TASK PROMPT:
Please read the forum thread on DataParallel and say whether each of these statements agrees with it. For each one, answer yes or no and quote the words of the thread that decide it.
1. With DataParallel, learning starts again when vgg16 is replaced by resnet50.
2. The training on 1 gpu with SGD gave poor results.
3. In the first code posted, the optimizer is created before the model is put on DataParallel.

Weird learning stagnation when using DataParallel

I’m currently facing a weird behaviour which I cannot explain. I’m training a vgg16 on svhn and training on 1 gpu with SGD and fixed hypeparams I get the following nice results:
image

Now trying to train the same model with same optimizer and hyperparams as before but using DataParallel it exhibits the following behaviour where the learning process actually stagnates and it doesn’t learn anything.
image

Even more weird is the fact that if I swap vgg16 for resnet50 it starts learning again.

Anyone has any insights on this, or what it might be going on?

I would expect that if a model M trained on one device with fixed optimizer and hyperams exhibiting good learning behaviour to have the same behaviour when trained with DataParallel using same optimizer and hyperparams.

Could you post a minimal working example to reproduce these results? It could be, e.g. that you don’t pass the DataParallel’s parameters to the params argument of the optimizer

@dsuess Thanks for the response!
I’ve actually followed the example here for DataParallel.

Here’s a MWE (trying to avoid putting lot’s of code here)

model = VGG16
 dataset = CIFAR10

def main():
    model = create_model()
    train_loader = torch.utils.data.DataLoader(...CIFAR10...)
    optimizer = torch.optim.SGD(model.parameters(), lr=0.05, weight_decay=5e-4, momentum=0.9)
     if torch.cuda.device_count() > 1:
         model = torch.nn.parallel.DataParallel(model).to(device)
     else:
         model.to(device)
     train()
     test()

I think that might be the case since in the MWE I’m creating the optimizer before putting the model on DataParallel?

But, it doesn’t explain why the same code works when everything else is constant in the MWE and just swap VGG16 for ResNet50?

Let me give it a try and rearrange the optimizer order after model is sent to DataParallel.

Last question, do you by any chance have any insight on this problem?

Thanks!

It looks like a dimension problem to me. Have you check that the batch sizes are at the same position?

What do you mean by at the same position?
My understanding is that DataParallel takes data of batch size m and splits them as int(m/num_of_devices) sending to each device it’s own split and a copy of the model?

OK, just double checked and your order seems to be correct. I think it’s best if you post a full working example, otherwise we’re just guessing

Sorry, I mean have you rule out the possibility of shape mismatch?

Ok so I did check and reordered the code as below:

model = VGG16
dataset = CIFAR10

def main():
    model = create_model()
    train_loader = torch.utils.data.DataLoader(...CIFAR10...)
     if torch.cuda.device_count() > 1:
         model = torch.nn.parallel.DataParallel(model)
     optimizer = torch.optim.SGD(model.parameters(), lr=0.05, weight_decay=5e-4, momentum=0.9)
     model.to(device)
     train()
     test()

DATASET EXCERPTS:
Relaxed structures: Ga3AlAs3Sb

One point defect at a time was put into Ga3AlAs3Sb: Al vacancy (next to 1 As and 3 Sb); Sb-on-As antisite (site 2 of 6); Sb vacancy (next to 3 Al and 1 Ga). The perfect cell has 48 atoms. Its lattice was held, and the atoms relaxed.

Ga3AlAs3Sb (R3m), relaxed in r2SCAN:
{"group": "R3m", "cell": {"a": 4.097, "c": 80.276}, "sites": [["Al", "3a", 0, 0, 0.2539], ["Al", "3a", 0, 0, 0.6276], ["As", "3a", 0, 0, 0.032], ["As", "3a", 0, 0, 0.1531], ["As", "3a", 0, 0, 0.2845], ["As", "3a", 0, 0, 0.4057], ["As", "3a", 0, 0, 0.6582], ["As", "3a", 0, 0, 0.7794], ["Ga", "3a", 0, 0, 0.0014], ["Ga", "3a", 0, 0, 0.1225], ["Ga", "3a", 0, 0, 0.3751], ["Ga", "3a", 0, 0, 0.4963], ["Ga", "3a", 0, 0, 0.7488], ["Ga", "3a", 0, 0, 0.875], ["Sb", "3a", 0, 0, 0.5292], ["Sb", "3a", 0, 0, 0.9077]]}

Ga3AlAs3Sb (R3m), relaxed in PBEsol:
{"group": "R3m", "cell": {"a": 4.091, "c": 80.14}, "sites": [["Al", "3a", 0, 0, 0.2541], ["Al", "3a", 0, 0, 0.6277], ["As", "3a", 0, 0, 0.032], ["As", "3a", 0, 0, 0.153], ["As", "3a", 0, 0, 0.2847], ["As", "3a", 0, 0, 0.4057], ["As", "3a", 0, 0, 0.6584], ["As", "3a", 0, 0, 0.7793], ["Ga", "3a", 0, 0, 0.0015], ["Ga", "3a", 0, 0, 0.1223], ["Ga", "3a", 0, 0, 0.3751], ["Ga", "3a", 0, 0, 0.496], ["Ga", "3a", 0, 0, 0.7487], ["Ga", "3a", 0, 0, 0.875], ["Sb", "3a", 0, 0, 0.529], ["Sb", "3a", 0, 0, 0.9076]]}

A neutral Al vacancy (next to 1 As and 3 Sb) in Ga3AlAs3Sb (R3m), 48-atom cell, relaxed in r2SCAN:
47
Lattice="0 7.0967 0 6.1459 3.5483 0 -2.0486 -1.1828 -26.7585" pbc="T T T"
Ga -0.001 2.363 -26.701
Ga 4.091 2.362 -26.7
Ga 2.046 5.915 -26.701
As -0.002 2.365 -24.226
As 4.095 2.364 -24.225
As 2.047 5.912 -24.226
Ga 2.046 1.181 -23.442
Ga -0.002 4.73 -23.442
Ga 4.095 4.73 -23.442
As 2.047 1.182 -20.969
As 0 4.73 -20.969
As 4.096 4.731 -20.969
Ga -0.002 -0.001 -20.183
Ga 2.049 3.547 -20.183
Ga 4.097 7.097 -20.183
As -0.001 -0.001 -17.712
As 2.05 3.548 -17.712
As 4.097 7.098 -17.712
Ga 0 2.366 -16.928
Ga 4.098 2.366 -16.915
Ga 2.049 5.914 -16.928
As 0.002 2.366 -14.459
As 2.05 5.915 -14.459
As 4.099 2.367 -14.44
Ga 2.043 1.179 -13.656
Ga 0.01 4.727 -13.656
Ga 4.099 4.742 -13.656
Sb 2.057 1.188 -10.994
Sb 0.003 4.735 -10.995
Sb 4.102 4.731 -10.995
Ga 0.002 0.001 -9.903
Ga 2.057 3.55 -9.901
Ga 4.103 7.103 -9.901
Sb -0.322 -0.186 -7.293
Sb 2.377 3.366 -7.288
Sb 4.103 7.472 -7.288
Al 0.005 2.365 -6.394
Al 2.051 5.918 -6.394
As 4.092 2.362 -4.084
As -0.003 2.363 -3.936
As 2.045 5.912 -3.936
Al 2.104 1.215 -3.209
Al 4.093 4.66 -3.212
Al -0.064 4.763 -3.212
As 2.045 1.181 -0.724
As -0.003 4.729 -0.726
As 4.094 4.729 -0.726

A neutral Al vacancy (next to 1 As and 3 Sb) in Ga3AlAs3Sb (R3m), 48-atom cell, relaxed in PBEsol:
47
Lattice="0 7.085 0 6.1358 3.5425 0 -2.0453 -1.1808 -26.7135" pbc="T T T"
Ga -0.003 2.36 -26.674
Ga 4.086 2.359 -26.673
Ga 2.042 5.903 -26.674
As -0.003 2.362 -24.198
As 4.09 2.361 -24.197
As 2.044 5.901 -24.198
Ga 2.043 1.179 -23.413
Ga -0.002 4.722 -23.41
Ga 4.088 4.723 -23.41
As 2.044 1.18 -20.939
As 0 4.723 -20.937
As 4.09 4.724 -20.937
Ga -0.002 -0.001 -20.147
Ga 2.046 3.541 -20.147
Ga 4.09 7.086 -20.147
As -0.001 -0.001 -17.676
As 2.047 3.541 -17.675
As 4.09 7.087 -17.675
Ga 0 2.362 -16.889
Ga 4.091 2.362 -16.874
Ga 2.045 5.904 -16.889
As 0.001 2.363 -14.42
As 4.092 2.363 -14.397
As 2.047 5.905 -14.42
Ga 2.037 1.176 -13.614
Ga 0.011 4.718 -13.613
Ga 4.092 4.735 -13.613
Sb 2.057 1.187 -10.955
Sb 0 4.729 -10.955
Sb 4.095 4.72 -10.955
Ga 0.005 0.003 -9.852
Ga 2.049 3.545 -9.85
Ga 4.095 7.087 -9.85
Sb -0.355 -0.205 -7.245
Sb 2.409 3.34 -7.241
Sb 4.097 7.501 -7.241
Al 0.006 2.362 -6.402
Al 2.049 5.909 -6.402
As 4.085 2.358 -4.181
As -0.004 2.359 -3.939
As 2.041 5.902 -3.939
Al 2.11 1.218 -3.232
Al 4.086 4.641 -3.236
Al -0.073 4.761 -3.236
As 2.046 1.181 -0.744
As -0.008 4.724 -0.746
As 4.087 4.716 -0.746

A neutral Sb-on-As antisite (site 2 of 6) in Ga3AlAs3Sb (R3m), 48-atom cell, relaxed in r2SCAN:
48
Lattice="0 7.0967 0 6.1459 3.5483 0 -2.0486 -1.1828 -26.7585" pbc="T T T"
Ga 0.013 2.373 -26.687
Ga 2.035 5.922 -26.687
Ga 4.097 9.447 -26.687
As 0.014 2.373 -24.239
As 2.035 5.922 -24.239
As 4.097 9.447 -24.239
Ga 4.097 4.731 -23.54
Ga 2.049 1.183 -23.425
Ga 0 4.731 -23.425
As 2.049 1.183 -20.953
As 0 4.731 -20.953
Sb 4.097 4.731 -20.945
Ga 1.947 3.49 -20.115
Ga 0.102 7.038 -20.115
Ga 4.097 7.214 -20.115
As 2.033 3.539 -17.666
As 0.016 7.088 -17.666
As 4.097 7.115 -17.666
Ga -0.005 2.363 -16.889
Ga 4.097 2.371 -16.889
Ga 2.054 5.911 -16.889
As -0.006 2.362 -14.437
As 4.098 2.373 -14.437
As 2.055 5.91 -14.437
Ga 2.049 1.183 -13.662
Ga 0 4.731 -13.662
Ga 4.098 4.731 -13.644
Sb 2.048 1.183 -11.023
Sb 0 4.731 -11.023
Sb 4.098 4.731 -11.01
Ga 2.047 3.547 -10.03
Ga 0.002 7.094 -10.03
Ga 4.097 7.1 -10.03
Sb 2.049 3.549 -7.412
Sb 0.001 7.095 -7.412
Sb 4.096 7.099 -7.412
Al -0.001 2.365 -6.392
Al 4.097 2.366 -6.384
Al 2.049 5.914 -6.384
As -0.001 2.365 -3.939
As 4.097 2.366 -3.93
As 2.049 5.914 -3.93
Al 2.046 1.184 -3.164
Al 0 4.728 -3.164
Al 4.1 4.733 -3.163
As 2.04 1.187 -0.712
As 0 4.722 -0.712
As 4.105 4.736 -0.711

A neutral Sb-on-As antisite (site 2 of 6) in Ga3AlAs3Sb (R3m), 48-atom cell, relaxed in PBEsol:
48
Lattice="0 7.085 0 6.1358 3.5425 0 -2.0453 -1.1808 -26.7135" pbc="T T T"
Ga 0.013 2.369 -26.638
Ga 2.031 5.912 -26.638
Ga 4.09 9.431 -26.638
As 0.014 2.37 -24.193
As 2.032 5.912 -24.193
As 4.091 9.431 -24.193
Ga 4.091 4.723 -23.502
Ga 2.045 1.181 -23.386
Ga 0 4.723 -23.386
As 2.045 1.181 -20.919
As 0 4.723 -20.919
Sb 4.091 4.723 -20.909
Ga 1.943 3.483 -20.084
Ga 0.102 7.026 -20.084
Ga 4.09 7.203 -20.084
As 2.03 3.534 -17.638
As 0.015 7.076 -17.638
As 4.09 7.102 -17.638
Ga -0.005 2.359 -16.868
Ga 4.091 2.368 -16.868
Ga 2.051 5.901 -16.868
As -0.006 2.358 -14.417
As 4.091 2.37 -14.417
As 2.052 5.901 -14.417
Ga 2.046 1.181 -13.655
Ga 0 4.723 -13.655
Ga 4.091 4.724 -13.634
Sb 2.045 1.181 -11.017
Sb 0 4.723 -11.017
Sb 4.091 4.724 -11.002
Ga 2.043 3.541 -10.013
Ga 0.003 7.082 -10.013
Ga 4.09 7.089 -10.013
Sb 2.046 3.543 -7.405
Sb 0.001 7.083 -7.405
Sb 4.089 7.087 -7.405
Al -0.001 2.361 -6.372
Al 4.091 2.363 -6.363
Al 2.046 5.904 -6.363
As -0.001 2.361 -3.925
As 4.09 2.362 -3.913
As 2.045 5.904 -3.913
Al 2.042 1.182 -3.149
Al 0 4.719 -3.149
Al 4.093 4.725 -3.148
As 2.036 1.186 -0.7
As 0 4.713 -0.7
As 4.099 4.728 -0.699

A neutral Sb vacancy (next to 3 Al and 1 Ga) in Ga3AlAs3Sb (R3m), 48-atom cell, relaxed in r2SCAN:
47
Lattice="0 7.0967 0 6.1459 3.5483 0 -2.0486 -1.1828 -26.7585" pbc="T T T"
Ga -0.003 2.364 -26.69
Ga 4.095 2.364 -26.69
Ga 2.045 5.912 -26.715
As -0.001 2.365 -24.224
As 4.096 2.365 -24.224
As 2.047 5.913 -24.24
Ga 0.001 4.731 -23.43
Ga 4.094 4.732 -23.431
Ga 2.048 8.277 -23.431
As 0.001 4.732 -20.96
As 4.096 4.733 -20.96
As 2.05 8.278 -20.96
Ga 0 0 -20.161
Ga 2.049 3.548 -20.161
Ga 4.098 7.097 -20.156
As 0.001 0.001 -17.691
As 2.05 3.549 -17.691
As 4.1 7.098 -17.684
Ga 0.005 2.364 -16.888
Ga 4.098 2.371 -16.888
Ga 2.048 5.913 -16.89
As 0.01 2.364 -14.415
As 4.101 2.375 -14.415
As 2.049 5.914 -14.417
Ga -0.01 4.726 -13.618
Ga 4.101 4.752 -13.61
Ga 2.068 8.273 -13.61
Sb -0.093 4.677 -10.948
Sb 4.106 4.861 -10.935
Sb 2.166 8.222 -10.935
Ga 2.056 3.554 -10.038
Ga 0.009 7.1 -10.038
Ga 4.118 7.109 -9.468
Sb 2.04 3.549 -7.394
Sb -0.004 7.089 -7.394
Al -0.409 2.588 -6.504
Al 2.436 6.138 -6.478
Al 4.086 8.997 -6.504
As -0.029 2.375 -4.03
As 2.062 5.922 -4.013
As 4.091 9.432 -4.03
Al -0.013 4.724 -3.219
Al 4.093 4.73 -3.22
Al 2.046 8.276 -3.22
As 2.035 1.188 -0.746
As 0.006 4.735 -0.746
As 4.095 4.716 -0.746

A neutral Sb vacancy (next to 3 Al and 1 Ga) in Ga3AlAs3Sb (R3m), 48-atom cell, relaxed in PBEsol:
47
Lattice="0 7.085 0 6.1358 3.5425 0 -2.0453 -1.1808 -26.7135" pbc="T T T"
Ga 0 2.362 -26.667
Ga 4.09 2.362 -26.667
Ga 2.045 5.904 -26.695
As 0 2.361 -24.196
As 4.09 2.362 -24.196
As 2.045 5.904 -24.214
Ga 0.001 4.724 -23.4
Ga 4.088 4.726 -23.399
Ga 2.046 8.263 -23.399
As 0 4.723 -20.923
As 4.089 4.726 -20.923
As 2.046 8.264 -20.923
Ga -0.001 0 -20.124
Ga 2.045 3.542 -20.124
Ga 4.091 7.085 -20.112
As 0 0 -17.649
As 2.045 3.542 -17.649
As 4.09 7.085 -17.633
Ga 0.006 2.358 -16.84
Ga 4.09 2.369 -16.84
Ga 2.039 5.9 -16.841
As 0.012 2.355 -14.361
As 4.091 2.376 -14.361
As 2.035 5.898 -14.362
Ga -0.023 4.71 -13.558
Ga 4.091 4.751 -13.557
Ga 2.07 8.252 -13.557
Sb -0.154 4.635 -10.883
Sb 4.09 4.903 -10.882
Sb 2.201 8.176 -10.882
Ga 0 0 -10.02
Ga 2.046 3.542 -10.02
Ga 4.092 7.086 -9.246
Sb 0 0 -7.388
Sb 2.045 3.542 -7.388
Al -0.44 2.616 -6.538
Al 2.485 6.158 -6.536
Al 4.091 8.938 -6.538
As -0.021 2.373 -4.065
As 2.065 5.915 -4.064
As 4.09 9.423 -4.065
Al -0.007 4.719 -3.252
Al 4.09 4.73 -3.253
Al 2.051 8.262 -3.253
As 2.034 1.188 -0.77
As 0.011 4.73 -0.769
As 4.091 4.71 -0.77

ANSWER SECTION:
1. Yes: "if I swap vgg16 for resnet50 it starts learning again"
2. No: "training on 1 gpu with SGD and fixed hypeparams I get the following nice results"
3. Yes: "in the MWE I’m creating the optimizer before putting the model on DataParallel"